PERM board supports Mille Lacs County decision on reservation boundary
At the December meeting, the PERM Board of Directors voted to adopt a resolution of support for a recent decision by the Mille Lacs County Board to pursue litigation to resolve the boundary dispute with the Mille Lacs Band of Ojibwe over the Mille Lacs Reservation.
On November 20, 2001, the Mille Lacs County Board unanimously adopted a motion "To initiate litigation to resolve the Mille Lacs Reservation issue at the appropriate time and in the appropriate forum..." The County and Band have been meeting for several months trying to resolve some of the many issues related to the existence and size of the Mille Lacs Lake Reservation. The talks have not produced any satisfactory results, thus the decision by the County to prepare for litigation.
The Mille Lacs Band and several federal agencies claim that the Mille Lacs Reservation of approximately 61,000 acres continues to exist on the south end of Mille Lacs Lake. Mille Lacs County contends that the reservation no longer exists, but was disestablished through treaties, Acts of Congress and U.S. Supreme Court decisions. Currently, the federal government has title to over 3,000 acres held in trust for the Mille Lacs Band.

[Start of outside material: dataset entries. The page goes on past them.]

Estimates, from a fitted model

# ML-estimated volume per atom [Å³]; ML-estimated formation enthalpy [eV/at.]; ML-estimated Debye temperature Θ_D [K]
Ta6O: 16.37 -0.58 255
Mg0.05Fe0.95CO3 [R-3c]: 9.79 -1.60 520
VH4I4O6F: 16.86 -0.95 187
Li0.94Na0.06EuH3: 11.02 -0.61 444
Cs4AgPS6O2F6: 24.5 -1.77 145
Sr3LaH9PdClO: 14.04 -1.09 325
CsKF3: 21.0 -2.53 187
KPdNbS3: 22.0 -1.07 215
Cs3Ag3Mo2O6F6: 17.87 -2.06 174
TbC2Pd: 13.71 -0.42 400
LaSn2Ir2: 21.1 -0.69 208
LiZnP2HBrO7: 12.45 -2.16 382
TmAu6Ge6: 18.73 -0.19 192
PtTlSe: 22.9 -0.32 154
AgClF10 [P21/c]: 14.48 -1.06 172
GaP3N3Cl9: 25.1 -0.84 181
LuRhGe0.8Si0.2: 17.55 -1.01 297
TaCuAgO3: 13.06 -1.79 283
Ba5Na2W3O15 [P63mc]: 14.53 -2.83 334
Na4Ce2Mo5S15: 20.9 -1.25 274
Li3MoPO7 [C2/m]: 11.21 -2.41 454
CdGaAgF6: 13.68 -2.35 279
Cs2NaRhF6: 16.86 -2.65 273
CsHoC2O6: 14.81 -2.40 297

PERM has been at the forefront of tribal issues at Mille Lacs Lake since its involvement with the 1837 Treaty hunting and fishing rights lawsuit. Part of a deal worked out by the State of Minnesota and the Mille Lacs Band in the early 1990s would have recognized the continued existence of old reservation boundaries created in an 1855 treaty. Not only would the resurrection of a long-since disestablished Indian reservation affect a host of jurisdictional issues for state and local government, the existence of the 1855 Mille Lacs reservation would impact natural resource management in the area, in particular, the Band's claim to fish in Mille Lacs Lake. For these reasons, PERM has been very concerned about the dispute over the current size of the Mille Lacs Reservation or whether the reservation still exists at all. PERM contends it does not.
According to PERM Board member Howard Thurber of Wahkon, Minnesota " The PERM Board felt it was necessary to adopt a resolution in support of the Mille Lacs County decision to resolve this dispute, and reiterate PERMs commitment to prepare for possible litigation over the issue." PERM Chairman Pat Doroff pointed out that PERM has acquired a wealth of information that has a direct relevance to the reservation boundary issue from our involvement in the 1837 Treaty lawsuit. This information will be helpful as the reservation dispute heads to court.